Altogether ‘the evening was splendidophoropherostiphongious’. He was less thrilled by his visit to Elizabeth Barrett Browning, who had collapsed after the Treaty of Villafranca in July, and was still frail, surrounded by admirers and hangers on. ‘What good does one get of anyone’s society’, he asked Emily Tennyson, ‘when it is merely like a beautiful small rose tree planted in the midst of 43 sunflowers, 182 marigolds, 96 dahlias and 756 china-asters?’

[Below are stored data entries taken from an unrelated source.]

Learned estimates of DFT results for known or invented materials (not first-principles results).

- Mg$_{6}$Ga$_{2}$Al in C2/m: ML-DFT (r2SCAN) C$_{66}$ 23 GPa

Estimates from a network trained on simulations for materials that may not exist (not first-principles results)

Ni3TeO6 in C2/c by ML-r²SCAN+U => effective mass of electrons 0.38 m_e
SrGeO3/KNbO3 on LaAlO3(001) by an ML model of a dielectric-dependent hybrid+SOC (remark: this method failed a lab check) => valence band discontinuity ΔEv (positive if higher in the first layer) 0.12 eV
VCoC in P1̄ by ML-r²SCAN => E_f -0.21 eV/atom
single-layer GeSe/Re (0001) by ML-r²SCAN+rVV10 => ideal work of separation (unrelaxed) 2.69 J/m²
MnFePb₂O₆ in P1 by ML-r²SCAN+U (remark: without LO-TO splitting) => highest-frequency Γ mode without LO–TO splitting 651 cm^-1
single-layer BiOBr/Sn (100) by ML-r²SCAN+rVV10 => ideal work of separation (unrelaxed) 0.28 J/m²
RbNiV₃O₉ in R3 by ML-r²SCAN+U => effective mass of electrons 6.8 m_e
BaYMn₂Se₅ in P4/mmm by ML-r²SCAN => estimated Eg 0.00 eV
MgScCrS₄ in Imma by ML-HSEsol => εs 11.2
In₀.₃₇₅Al₀.₆₂₅As₀.₅₆₂₅Sb₀.₄₃₇₅/In₀.₅₆₂₅Ga₀.₄₃₇₅As heterostructure, strained to AlSb (001) by ML-HSE06+SOC (remark: this method failed a lab check) => valence band discontinuity ΔEv (positive if higher in the first layer) -0.09 eV
AlN (112̄0) [P6₃mc] on top of Cu₂ZnSnS₄ (001) [I4̄] by ML-r²SCAN+rVV10 with HSE06 band edges => valence band discontinuity ΔEv (positive if higher in the film) -1.39 eV
Y₈Co₃Cu₁₂Ag₄O₂₁ in C2/m by ML-r²SCAN+U => estimated Eg 1.54 eV
a-SiO₂/a-HfO₂ heterostructure with a ternary oxide interlayer of 75 cation% Ca and 25 cation% Ta by ML-r²SCAN (remark: a learned potential made the glass; this method failed a lab check; the HfO2 is largely crystalline) => Vt shift -0.703 V
single-layer PdS₂/Fe (110) by ML-r²SCAN+rVV10 with HSE06 band edges (remark: this method failed a lab check) => electron barrier height 0.92 eV
Y₂Al₃Si₅ in Ibam, Al_Si + Si_Al antisite pair, charge: 0 by ML-r²SCAN => energy cost of swapping two nearby atoms 0.36 eV
Ac2Ge2O7 in Pbcn by ML-r²SCAN => modulus of rigidity (G) 37.7 GPa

Crystal  Space group  Theory  Remark  Result
cadmium selenide/Ga₀.₇₅Al₀.₂₅Sb heterojunction grown on GaSb(001)  -  ML-HSE06 + spin-orbit coupling  this method failed a lab check  electron barrier from CdSe into Al₀.₂₅Ga₀.₇₅Sb 0.89 eV
monoclinic CaLaMnNbO₆  No. 4  ML-r2SCAN+U  -  effective mass of holes 8.4 mₑ
tetragonal Ti₆Mo₃Pd₄Pt₈Au₉  No. 123  ML-DFT (PBEsol)  -  intrinsic resistivity at 300 K 25.9 micro-ohm cm
Co6GaGe  P-6m2  ML-r2SCAN meta-GGA  -  plasma energy ħω_p (r2SCAN) 4.59 eV
monoclinic Mg₂Zr₆Ta₂IrRu₅(210) slab  No. 6  ML-r2SCAN meta-GGA  -  r2SCAN-calculated hydrogen adsorption energy ΔE_H -1.15 eV
orthorhombic nickel germanide (101)/tetragonal thallium indium diselenide (110) contact  -  ML-r2SCAN+rVV10 with HSE06 band edges  this method failed a lab check  E_c − E_F at the interface 0.13 eV
SiO₂/HfO₂ (amorphous, oxide dipole layer with P/Ta = 50/50)  -  ML-r2SCAN meta-GGA  a learned potential made the glass; this method failed a lab check; the HfO2 is largely crystalline  threshold-voltage change (ΔV_TH) -0.416 V
orthorhombic GaGeBr₃  No. 63  ML-HSE06 hybrid DFT  -  predicted band gap 2.36 eV
tetragonal HgCdTe₂(001) [zincblende (100)]/orthorhombic BaCu₂Se₂(001) interface  -  ML-r2SCAN+rVV10  this method failed a lab check  work of interfacial separation 0.70 J m-2
a-Si–Sb–Se (10 at.% Si, 47 at.% Sb and 43 at.% Se)  -  ML-r2SCAN+rVV10  a learned potential made the glass  formation energy -0.13 eV/atom
cubic SrTl(111)/cubic DyNiSb(110) contact  -  ML-r2SCAN+rVV10 with HSE06 band edges  this method failed a lab check; 4f levels left out  E_c − E_F at the interface 0.26 eV
orthorhombic SnGeIrPd₄Ru  No. 51  ML-DFT (PBEsol)  -  intrinsic resistivity at 300 K 36.7 micro-ohm cm
triclinic C₄H₂₀N₁₈O₂  No. 2  ML-HSE06 hybrid DFT  -  electronic part of the relative permittivity (ε_el) 2.65
In₀.₃₁₂₅Ga₀.₆₈₇₅As₀.₂₅Sb₀.₇₅/Al₀.₈₁₂₅In₀.₁₈₇₅As heterojunction grown on GaSb(001)  -  ML-HSE06 + spin-orbit coupling  this method failed a lab check  hole barrier from In₀.₃₁₂₅Ga₀.₆₈₇₅As₀.₂₅Sb₀.₇₅ into In₀.₁₈₇₅Al₀.₈₁₂₅As 0.68 eV
trigonal Rb₃I₂Cl  No. 164  ML-r2SCAN meta-GGA  -  rigidity modulus 5.9 GPa
Ag host with Mg solute at T = 700 K  -  ML-r2SCAN meta-GGA  -  GB segregation free energy -0.13 eV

Although supportive, Lear was sometimes unnerved by the rising nationalist fervour. On Garibaldi’s birthday on 19 March crowds took to the streets, fighting with the police. Afterwards Lear told Giorgio that when he went out he should take a basket to put his head in, in case it was cut off: ‘On which he said, “No sir, I take soup tureen – hold him
better.”’Soon the papers were censored and no news came through. Lear began to pack again. Troops were everywhere, including a thousand Irish who came on a mission to help the Papal States. On 11 May 1860 Garibaldi landed in Sicily with his ‘Thousand Men’ and took Palermo. A week later Lear and Giorgio sailed up the coast to Livorno and spent a few days exploring the Carrara mountains and the Gulf of Spezia, stopping at Lerici to pay tribute to Shelley and Byron. Before he left for England, Lear saw Giorgio on to the boat for Corfu. He watched him through his telescope until he disappeared from view, standing at the bowsprit, ‘calmly enough & perobbably smoking’.
24: NO MORE
There was an Old Man of Lodore,
Who heard the loud waterfall roar;
But in going to look, he fell into a brook,
And he never was heard of no more.
Part of the reason that Lear enjoyed exploring the Bay of Spezia with Giorgio was that everything was new, not burdened with memories. In his middle forties he was suffering more and more from a feeling of transience, mourning a lost past.
Even his friendship with the Tennysons seemed to be slipping into this misty realm. He stayed with them at Farringford in Freshwater in the summer of 1859, a glorious June week. He read ‘Guinevere’, which he thought the loveliest of the new poems in the first tranche of the Idylls of the King, and walked on the downs with Tennyson: ‘who read out the Lady of Astolât, – another version of Lady of Shalott: – most wonderfully beautiful & affecting – so that I cried like beans. The gulls on the cliff laughed.’ He loved the boys, and Emily noted that as he left, Lionel, now aged five, ‘looking out of the window says “How I like him” & one echoes the words in one’s heart.’ But Lear found it hard to get on with the poet, and thought Emily seemed pale and tired, underrated by Alfred: ‘I should think computing moderately, that 15 angels, several hundreds of ordinary women, many philosophers, a heap of truly wise and kind mothers, 3 or 4 minor prophets, and a lot of doctors and school-mistresses might all be boiled down, and yet their combined essence fall short of what Emily Tennyson really is.’